## THE TASK
Transcribe the data exactly, stopping after the "At the r²SCAN+rVV10 level, Rb₂SnI₂Cl₂" line.

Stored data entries

┄┄┄┄┄┄

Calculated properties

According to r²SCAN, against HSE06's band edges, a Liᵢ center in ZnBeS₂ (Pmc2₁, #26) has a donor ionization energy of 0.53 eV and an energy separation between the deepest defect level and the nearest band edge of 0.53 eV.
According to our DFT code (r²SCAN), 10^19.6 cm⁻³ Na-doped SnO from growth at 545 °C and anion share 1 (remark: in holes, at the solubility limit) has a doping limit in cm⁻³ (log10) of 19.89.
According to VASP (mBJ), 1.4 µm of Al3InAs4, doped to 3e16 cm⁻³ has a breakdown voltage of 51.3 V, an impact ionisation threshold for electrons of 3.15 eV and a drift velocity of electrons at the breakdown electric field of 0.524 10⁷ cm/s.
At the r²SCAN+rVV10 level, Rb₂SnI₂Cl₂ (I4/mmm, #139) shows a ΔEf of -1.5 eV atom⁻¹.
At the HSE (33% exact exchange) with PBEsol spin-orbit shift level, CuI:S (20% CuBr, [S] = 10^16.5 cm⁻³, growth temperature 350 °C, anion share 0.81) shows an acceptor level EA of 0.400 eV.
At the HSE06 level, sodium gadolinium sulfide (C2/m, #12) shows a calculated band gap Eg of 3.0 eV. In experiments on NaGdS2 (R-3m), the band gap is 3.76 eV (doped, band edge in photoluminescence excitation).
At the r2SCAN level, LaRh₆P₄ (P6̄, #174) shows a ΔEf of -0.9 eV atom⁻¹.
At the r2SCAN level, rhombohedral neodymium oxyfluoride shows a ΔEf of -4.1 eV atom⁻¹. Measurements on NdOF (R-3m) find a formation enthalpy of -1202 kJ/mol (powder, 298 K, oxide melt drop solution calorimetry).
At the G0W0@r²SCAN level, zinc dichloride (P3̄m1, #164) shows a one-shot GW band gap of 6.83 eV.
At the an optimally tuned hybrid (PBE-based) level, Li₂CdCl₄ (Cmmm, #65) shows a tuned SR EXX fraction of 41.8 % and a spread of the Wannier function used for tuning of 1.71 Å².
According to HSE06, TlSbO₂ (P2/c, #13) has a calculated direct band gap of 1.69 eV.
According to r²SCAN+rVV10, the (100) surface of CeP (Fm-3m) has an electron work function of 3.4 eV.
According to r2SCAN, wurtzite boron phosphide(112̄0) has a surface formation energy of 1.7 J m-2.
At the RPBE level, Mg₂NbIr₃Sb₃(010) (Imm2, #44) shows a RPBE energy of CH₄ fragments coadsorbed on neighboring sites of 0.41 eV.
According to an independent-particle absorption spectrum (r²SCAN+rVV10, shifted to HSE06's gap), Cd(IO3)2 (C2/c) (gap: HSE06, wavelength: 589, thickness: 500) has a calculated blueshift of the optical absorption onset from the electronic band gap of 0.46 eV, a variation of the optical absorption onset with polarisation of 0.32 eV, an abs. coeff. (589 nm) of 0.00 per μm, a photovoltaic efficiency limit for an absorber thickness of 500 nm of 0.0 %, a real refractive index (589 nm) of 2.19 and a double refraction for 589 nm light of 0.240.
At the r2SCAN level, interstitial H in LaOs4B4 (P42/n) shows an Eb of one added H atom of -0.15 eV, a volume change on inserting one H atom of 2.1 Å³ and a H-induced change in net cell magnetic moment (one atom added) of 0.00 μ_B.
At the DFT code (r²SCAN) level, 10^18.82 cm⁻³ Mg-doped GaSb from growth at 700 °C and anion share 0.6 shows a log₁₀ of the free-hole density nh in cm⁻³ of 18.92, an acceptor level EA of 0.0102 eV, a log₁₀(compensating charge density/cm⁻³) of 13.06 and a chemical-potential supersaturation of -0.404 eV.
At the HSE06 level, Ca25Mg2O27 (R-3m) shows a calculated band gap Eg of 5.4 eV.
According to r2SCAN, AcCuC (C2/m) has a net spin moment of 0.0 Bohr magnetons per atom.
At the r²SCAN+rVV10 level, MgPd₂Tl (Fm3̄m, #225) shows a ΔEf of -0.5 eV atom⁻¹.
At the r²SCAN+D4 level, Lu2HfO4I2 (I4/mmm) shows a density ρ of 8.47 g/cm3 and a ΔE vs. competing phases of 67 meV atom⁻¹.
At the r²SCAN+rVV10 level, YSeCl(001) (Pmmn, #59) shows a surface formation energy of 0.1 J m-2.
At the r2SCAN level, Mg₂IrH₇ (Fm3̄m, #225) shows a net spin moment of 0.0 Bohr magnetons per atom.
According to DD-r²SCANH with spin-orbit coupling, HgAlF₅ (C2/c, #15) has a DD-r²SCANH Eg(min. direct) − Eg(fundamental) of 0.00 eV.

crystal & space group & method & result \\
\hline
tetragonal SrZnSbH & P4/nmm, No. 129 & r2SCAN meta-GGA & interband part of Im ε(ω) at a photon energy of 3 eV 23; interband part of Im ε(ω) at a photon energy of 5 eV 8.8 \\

┄┄┄┄┄┄

## REPLY
Calculated properties

According to r²SCAN, against HSE06's band edges, a Liᵢ center in ZnBeS₂ (Pmc2₁, #26) has a donor ionization energy of 0.53 eV and an energy separation between the deepest defect level and the nearest band edge of 0.53 eV.
According to our DFT code (r²SCAN), 10^19.6 cm⁻³ Na-doped SnO from growth at 545 °C and anion share 1 (remark: in holes, at the solubility limit) has a doping limit in cm⁻³ (log10) of 19.89.
According to VASP (mBJ), 1.4 µm of Al3InAs4, doped to 3e16 cm⁻³ has a breakdown voltage of 51.3 V, an impact ionisation threshold for electrons of 3.15 eV and a drift velocity of electrons at the breakdown electric field of 0.524 10⁷ cm/s.
At the r²SCAN+rVV10 level, Rb₂SnI₂Cl₂ (I4/mmm, #139) shows a ΔEf of -1.5 eV atom⁻¹.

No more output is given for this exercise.